Richard Stanley / The Espoo Ciné Interview, part IV
by Lauri Löytökoski, August 28th, 2004, transcribed by Dejan Ognjanovic
Richard Stanley visited the Finnish film festival Espoo Ciné in August 2004, presenting all of his major works (two feature films, three documentaries, and one short film) during a three-day retrospective. I first met him during the second day of the retrospective, when he was about to screen The White Darkness and The Voice of the Moon. He was gracious enough to agree for this interview. This segment covers a bit of the Questions and Answers that followed the screenings of Voice of the Moon and The White Darkness.
RS: "It's a shame about the tape [of THE WHITE DARKNESS], cause there's so much [on it] that you couldn't see, in the background. You got all of the obvious stuff, but the subtlety, the things going on around, expressions on people's faces were lost. But [there were] no problems with the voodooists, the actual voodoo people believed that we'd been brought there by the spirits, that we were there to take their message back to the West. And in fact we shot about 250 hours of material, of which we put out two half-hour episodes on BBC, but this film was made out of the pieces that we couldn't show on TV, because of nudity, or animal violence or because of the American military presence. The only people that gave us a hard time were the actual marines: no one told us that the island was under occupation before we got there. We went there to shoot a voodoo doc and instead the problem was the Americans were not meant to be present in Haiti, but at the same they were very present there, and kind of came out at us. At first we told them we were there to shoot a doc on religion around the world and they assumed it to be Christianity..."
The Afghan people preferred Ennio Morricone music more than a lot of classical and rock music Stanley brought from the West: they really went for the soundtrack for The Good, The Bad and The Ugly, so the score for Voice of the Moon came out that way.
"I look back on the day I was on the back of the horse, riding towards the battle as the best day of my life..." Stanley has native American blood in him, and wants to believe that they are descendants of the Asian people who came there over the Pole and felt with them as with 'my people, the original people'.
"I was looking for a shamanic faith that I haven't quite found. I'd heard that further in the mountains there were people still possessed by the animals they hunted, there were wild wolves there, there were villages no one wanted to go to because the people there were not human but wolves wearing human skin, and I was very drawn by that... I'm kind of glad that roads and electric power haven't gotten there yet, and I kind of hope that it stays in the state of anarchy that it's in now, that we'll never really civilize them."

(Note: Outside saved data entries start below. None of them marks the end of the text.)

Calculated properties

Within r²SCAN, the N-H pair (N_O–H_i) in monoclinic hafnium oxide [P2_1/c, No. 14] (on the O site with 4 Hf neighbours at a mean 2.20 Å, net spin 1 μB at charge -1 and 0 μB at charge -2, in a metastable form at charge -1) (remark: one charge is never the lowest (negative U); the pair isn't bound at some charges; the host also self-traps holes; such values missed their lab check) is found to have an emission bandwidth at 0 K for hole capture by a center of charge -2 of 0.50 eV.
A substitutional Os impurity at the Si site (Os_Si) in alpha-quartz silica [P3_221, No. 154] (net spin 2 μB at charge -2 and 3 μB at charge -3) was studied in DD-r²SCAN (remark: a lower electronic state was found; an unsure charge correction; such values missed their lab check), where its emission bandwidth at 0 K for hole capture by a center of charge -3 equals 0.59 eV.
An Ir interstitial (Ir_i) in 4H-silicon carbide (net spin 0 μB at charge +1 and 1 μB at charge 0) was studied in HSE06 (remark: such values missed their lab check), where its emission linewidth at 0 K for electron capture by the +1 charge state equals 0.29 eV and its emission bandwidth at 0 K for hole capture by a center of charge 0 equals 0.34 eV.
Within HSE06, a N monovacancy (V_N) in beta-silicon nitride (on the N site with 3 Si neighbours at a mean 1.74 Å, net spin 0 μB at charge -1 and 1 μB at charge -2, in a metastable form at charge -2) (remark: such values missed their lab check) is found to have an emission bandwidth at 0 K for hole capture by a center of charge -2 of 0.61 eV.
Within DD-r²SCAN, substitutional S (S_Si) in silicon (net spin 1 μB at charge +1 and 0 μB at charge 0) (remark: such values missed their lab check) is found to have an emission linewidth at 0 K for electron capture by the +1 charge state of 0.06 eV and an emission bandwidth at 0 K for hole capture by a center of charge 0 of 0.06 eV.
Within HSE06, interstitial H in monoclinic ZrO2 [P21/c] (net spin 1 μB at charge 0 and 0 μB at charge -1, in a metastable form at charge 0) (remark: one charge is never the lowest (negative U); such values missed their lab check) is found to have an emission linewidth at 0 K for electron capture by the 0 charge state of 0.63 eV.
The Sb-H pair (Sb_Si–H_i) in zinc-blende SiGe (an ordered alloy, net spin 0 μB at charge +2 and 1 μB at charge +1, in a metastable form at charge +1) was studied in HSE06 (remark: one charge is never the lowest (negative U); the pair isn't bound at some charges; such values missed their lab check), where its emission linewidth at 0 K for electron capture by the +2 charge state equals 0.09 eV and its emission bandwidth at 0 K for hole capture by a center of charge +1 equals 0.09 eV.
Within DD-r²SCAN, a substitutional Hg impurity at the Ga site (Hg_Ga) in gallium nitride (net spin 1 μB at charge 0 and 0 μB at charge -1) (remark: such values missed their lab check) is found to have an emission linewidth at 0 K for electron capture by the 0 charge state of 0.36 eV and an emission bandwidth at 0 K for hole capture by a center of charge -1 of 0.31 eV.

Islam was brought to Afghanistan in 1910, and the guy who brought it had all 'pagan' priests executed and temples destroyed - but it was very recent, and this earlier faith is still strong...
"The further you go into the mountains, the further you go back in time. My feeling is always, that if I went far enough, [or if I'd] gone further, I might've gone far enough back in time to get to before the arrival of Islam. I was looking for some of the original shamanic people who I'm sure are still there. All those stories about the places Muslims won't go in the mountains made me very intrigued. Afghanistan is the place where ideologies come to die: British empire, Genghis Kahn, collapse of the Russian effort... But the Islam itself might come to an end in the country. I never saw the shariah being enforced outside of the city." Everybody was stoned, forgetting the rules and duties. Stanley himself had a long hair, a beard and heavily tanned, and pretended to be a mountain man from a different village.